RPC Performance Numbers

User level library Performance (libe1000):

1 byte payload: minimum ethernet frame size

Best result: 11.25 us

Life of an RTT:

(Client side) Copy packet into ring buffer: 29 ns
(Client side) Time taken to poke the NIC to inform it that a packet is ready to transmit: 147 ns
(Client side) Time for NIC to transfer packet from memory to on chip buffer: 205 ns

(Server side) Time to transfer packet from NIC buffer to memory: 264 ns
(Server side) Time to process packet and construct new packet: 176 ns
(Server side) Time taken to poke the NIC to inform it that a packet is ready to transmit: 150 ns
(Server side) Time for NIC to transfer packet from memory to on chip buffer: 200 ns

(Client side) Time to transfer packet from NIC buffer to memory: 260 ns

Total time spent in hardware: 1.431 us

Interesting issue: When the NIC receives a packet, it DMA's it into the main memory of the machine, and sets a bit in the ring descriptor. The driver spins on this bit waiting to be told that a packet has been received. Thus there is contention between the processor trying to read this bit (thus bringing it into the cache), and the NIC trying to set the bit (trying to invalidate it from the cache). Thus, after inserting a spin loop in the code before the bit is checked, the latency was lowered, because this contention was reduced.

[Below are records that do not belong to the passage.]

ZrTaC [#160], at the lattice parameters of TiTaC | PBEsol | mean distance to the nearest neighbour: 2.137 Å | mean distance from the Zr site to its 3 nearest neighbours: 2.202 Å
wurtzite MgO [P63mc], +3% biaxial strain in the (11-20) plane, other dimensions held | PBEsol | mean distance to the nearest neighbour: 2.011 Å | shortest distance from O to its first shell of neighbours: 2.011 Å | longest distance from O to its first shell of neighbours: 2.024 Å
Ga3AlPSb3 [P3m1], on the lattice of Ga3AlAsSb3 | PBE | mean distance to the nearest neighbour: 2.597 Å | mean distance from the P site to its 4 nearest neighbours: 2.542 Å
Hf₂GeNbO₈ [#25], at the lattice parameters of Hf₂ZrNbO₈ | PBEsol | mean distance to the nearest neighbour: 2.009 Å | mean distance from the Ge site to its 4 nearest neighbours: 2.013 Å
BaSrHf2O6 [Cmmm], +1.5% uniaxial strain along [100], other dimensions held | PBEsol | mean distance to the nearest neighbour: 2.221 Å | shortest distance from Ba to its first shell of neighbours: 2.801 Å | longest distance from Ba to its first shell of neighbours: 3.115 Å
LiScO2 [P3m1], on the lattice of LiAlO2 | PBE | mean distance to the nearest neighbour: 1.850 Å | mean distance from the Sc site to its 4 nearest neighbours: 1.914 Å
Pb₂SrHfO₆ [#225], at the lattice parameters of Pb₂SrIrO₆ | PBEsol | mean distance to the nearest neighbour: 2.213 Å | mean distance from the Hf site to its 6 nearest neighbours: 1.992 Å
TiSF₂ [#123], at the lattice parameters of HfSF₂ | r²SCAN | mean distance to the nearest neighbour: 2.155 Å | mean distance from the Ti site to its 4 nearest neighbours: 2.067 Å
TaNb3O8 [Cmmm], +5.4% shear strain between [010] and [100] | r²SCAN | mean distance to the nearest neighbour: 2.002 Å | shortest distance from Nb to its first shell of neighbours: 1.948 Å | longest distance from Nb to its first shell of neighbours: 2.177 Å
SnHfS₂Se₂, atomically thin sheet | PBE | mean distance to the nearest neighbour: 2.590 Å | height between the outermost atoms: 3.086 Å | lattice constant a: 3.721 Å | lattice constant b: 6.606 Å | mean distance from the Hf site to its 6 nearest neighbours: 2.641 Å
ordered Co₂Ge₀.₅Si₀.₅ [#12], at the lattice parameters of Pt₄GeSi | PBEsol | mean distance to the nearest neighbour: 2.432 Å | mean distance from the Co site to its 10 nearest neighbours: 2.727 Å
BaSrZr₂O₆ [#38], +1% axial strain along [001] at fixed cross-section | PBEsol | mean distance to the nearest neighbour: 2.206 Å | shortest distance from Sr to its first shell of neighbours: 2.653 Å | longest distance from Sr to its first shell of neighbours: 3.300 Å
VAg₃ [#221], +1% axial strain along [111] at fixed cross-section | PBE | mean distance to the nearest neighbour: 2.923 Å | shortest distance from Ag to its first shell of neighbours: 2.923 Å | longest distance from Ag to its first shell of neighbours: 2.943 Å
fcc YH₃, ε_biax = +2.4% in the (001) plane, all other strains zero | PBEsol | mean distance to the nearest neighbour: 2.244 Å | shortest distance from H to its first shell of neighbours: 2.244 Å | longest distance from H to its first shell of neighbours: 2.244 Å
Ta₅N₆ [#193], +1% axial strain along [112̄0] at fixed cross-section | PBE | mean distance to the nearest neighbour: 2.158 Å | shortest distance from N to its first shell of neighbours: 2.142 Å | longest distance from N to its first shell of neighbours: 2.214 Å
ordered Sn₀.₅Si₀.₅C [#115], at the lattice parameters of GeSiC₂ | PBE | mean distance to the nearest neighbour: 1.896 Å | mean distance from the Sn site to its 4 nearest neighbours: 2.060 Å
MnC₂N₂S₂, atomically thin sheet, at the lattice parameters of CoC₂N₂S₂ | LDA | mean distance to the nearest neighbour: 1.405 Å | height between the outermost atoms: 2.837 Å | mean distance from the Mn site to its 2 nearest neighbours: 1.830 Å
In2Ga2P3As [Pmm2], +2% uniaxial strain along [100], other dimensions held | PBEsol | mean distance to the nearest neighbour: 2.442 Å | shortest distance from Ga to its first shell of neighbours: 2.382 Å | longest distance from Ga to its first shell of neighbours: 2.476 Å
Fe₃CoNi [#42], ε_biax = -3.6% in the (100) plane, all other strains zero | PBEsol | mean distance to the nearest neighbour: 2.352 Å | shortest distance from Co to its first shell of neighbours: 2.358 Å | longest distance from Co to its first shell of neighbours: 2.368 Å
Hf₃Co₃GeSi₂ [#174], +6.75% shear deformation between [112̄0] and [0001] | PBEsol | mean distance to the nearest neighbour: 2.457 Å | shortest distance from Co to its first shell of neighbours: 2.355 Å | longest distance from Co to its first shell of neighbours: 3.159 Å
Sr₂HfRuO₆ [#87], at the lattice parameters of Sr₂TiRuO₆ | PBEsol | mean distance to the nearest neighbour: 2.050 Å | mean distance from the Hf site to its 6 nearest neighbours: 2.004 Å
Zr₂NbN₃ [#71], ε_biax = +2.4% in the (001) plane, all other strains zero | PBE | mean distance to the nearest neighbour: 2.290 Å | shortest distance from Nb to its first shell of neighbours: 2.303 Å | longest distance from Nb to its first shell of neighbours: 2.320 Å
Mo₃VS₈ [#44], +1.5% axial strain along [001] at fixed cross-section | PBE+D3(BJ) | mean distance to the nearest neighbour: 2.378 Å | shortest distance from S to its first shell of neighbours: 2.340 Å | longest distance from S to its first shell of neighbours: 2.411 Å
VPBr, sheet, -1% biaxial strain in its plane | PBEsol | mean distance to the nearest neighbour: 2.407 Å | height between the outermost atoms: 3.142 Å | shortest distance from P to its first shell of neighbours: 2.330 Å | longest distance from P to its first shell of neighbours: 2.330 Å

Round Trip Times for various configs:

(100mbps network, router)

Simple memcached udp C client
10 byte payload: 83.6 us

memcached TCP client:
10 byte payload: 126.3 us

1gig network, no router:
(10 byte payload)

with interrupt coalescing:

simple memcached client: 10 byte: 69.6 us
simple tcp client: 103.6 us

without interrupt coalescing:

simple memcached client: 52.6 us
simple tcp client: 84.7 us

memcached software (single threaded):

Read: 13 us
Write 22 us

Increases to around 20/30 us when loaded.